Nepal tops all on number of cooperatives
KATHMANDU: Nepal has more cooperatives than its neighbors and any developed countries in the world.
The country has unexpectedly high number of cooperatives given its population and size of the economy, said Shashi Kumar Lamsal, Deputy Registrar of the Department of Cooperatives (DoC).
The United States of America (USA), the biggest economy in the world, has about 5684 cooperatives by the end of 2017. About 112.6 million people are involved in those cooperatives. Similarly, India has 2,705 cooperatives catering services to 20 million people and Bangladesh has only 888 cooperatives that involve 547,000 people.
Australia and Canada have even less cooperatives with 79 and 567 respectively. 4.2 million people are associated with cooperatives in Australia and 102 million in Canada.
But Nepal has more than 34,000 cooperatives with 6.5 million members.
Bangladesh has 165 million people while Nepal has only 29.96 million. It shows that Nepal is the country with highest per capita cooperative institutions. Nepal has considered cooperaives as the third pillar of the economy along with the public sector and private sector.
Cooperatives activists and experts are demanding the merger of the cooperatives in Nepal.
Minister for Land
Management, Cooperatives and Poverty Alleviation Padma Kumari Aryal has suggested that in the initial years, the operators and board members of the cooperatives should voluntarily go for merger with another institution with similar objectives, coverage area and member base.

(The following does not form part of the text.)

has 72 sites. In r²SCAN the Pt vacancy on (101) forms for -0.16 eV, so in equilibrium this face wouldn't stay as it was cut.", "r²SCAN": 1.42, "PBEsol": 1.4, "RPBE": 1.32}, {"member": "PtAl2 (fluorite), (111)", "note": "Its cell has 81 sites.", "r²SCAN": 1.27, "PBEsol": 1.19, "RPBE": 1.14}, {"member": "RhAl (CsCl type), (110)", "note": "Its cell has 80 sites.", "r²SCAN": 1.57, "PBEsol": 1.61, "RPBE": 1.45}, {"member": "RhSi (B20), (100)", "note": "Its cell has 80 sites.", "r²SCAN": 1.68, "PBEsol": 1.65, "RPBE": 1.5}, {"member": "RhSi (MnP type), (011)", "note": "Its cell has 112 sites.", "r²SCAN": 1.22, "PBEsol": 1.35, "RPBE": 1.16}, {"member": "Ru (hcp), (0001)", "note": "Its cell has 150 sites. The search found other magnetic states, lower by up to 0.12 eV in r²SCAN. Their energies are used, but their structures weren't relaxed again. r²SCAN tends to overstate metals' magnetism.", "r²SCAN": 1.97, "PBEsol": 2.27, "RPBE": 1.87}, {"member": "Ru2Al3 (Os2Al3 type), (001)", "note": "Its cell has 112 sites. Among the single defects, which set the chemical potentials: The search found other magnetic states, lower by up to 0.53 eV in r²SCAN, 0.19 eV in PBEsol and 0.26 eV in RPBE. Their energies are used, but their structures weren't relaxed again. r²SCAN tends to overstate metals' magnetism.", "r²SCAN": 2.32, "PBEsol": 2.22, "RPBE": 1.97}, {"member": "RuAl (CsCl type), (110)"}, {"member": "RuSi (CsCl type), (110)", "note": "Its cell has 80 sites.", "r²SCAN": 0.48, "PBEsol": 0.78, "RPBE": 0.51}, {"member": "TaSi2 (C40), (10-11)", "note": "Its cell has 72 sites. Its face's top atoms have shifted, to a form that DFT puts under the ideal cut.", "r²SCAN": 0.68, "RPBE": 0.67}, {"member": "Ti5Si3 (Mn5Si3 type), (0001)"}, {"member": "TiAl (L10), (110)"}, {"member": "TiSi (FeB type), (110), in a rearranged cut"}, {"member": "TiSi2 (C49), (021), in a rearranged cut"}, {"member": "TiSi2 (C54), (111)", "note": "Its cell has 90 sites. From the route's own lowest form its barrier is 0.46 eV in r²SCAN. We chose this cut among ideal ones. ", "r²SCAN": 1.05, "PBEsol": 0.91, "RPBE": 0.88}, {"member": "TiSi2 (C54), (111), in a rearranged cut", "note": "Its cell has 90 sites. Its face's top atoms have shifted, to a form that DFT puts under the ideal cut. The potential's search left paths untried or unsettled that might be lower.", "r²SCAN": 1.4, "PBEsol": 1.29, "RPBE": 1.2}, {"member": "W (bcc), (110)", "note": "Its cell has 126 sites.", "r²SCAN": 2.32, "PBEsol": 2.43, "RPBE": 2.12}, {"member": "W5Si3 (W5Si3 type), (101), in a rearranged cut"}, {"member": "Zr4Al3 (space group P6/mmm), (0001)"}, {"member": "ZrSi (CrB type), (111)", "note": "Its cell has 64 sites.", "r²SCAN": 1.34, "PBEsol": 1.18, "RPBE": 1.15}, {"member": "ZrSi2 (C49), (021), in a rearranged cut"}]}]}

She suggested to bring down the number of cooperatives to one third of the existing numbers, about 10,000-12,000.
The National Planning Commission (NPC) has said in its current five-year Periodic Plan that the investment contribution of cooperatives to the economy should be increased to 5.4 per cent.
The plan mentions that in order to achieve 9.6 per cent growth rate the country should invest about Rs. 9229 billion in the next five years and the cooperatives sector should contribute Rs. 496.8 billion.
“Therefore, merger and creation of more powerful and transparent cooperatives should be the government policy,” said Lamsal. The Cooperatives Bylaws 2075 maintains that the cooperatives that have the same working area and nature of work can go for the merger.
But, cooperatives that were registered before 15 May 1992 in the name of Sajha cannot go for merger without approval from the ministry.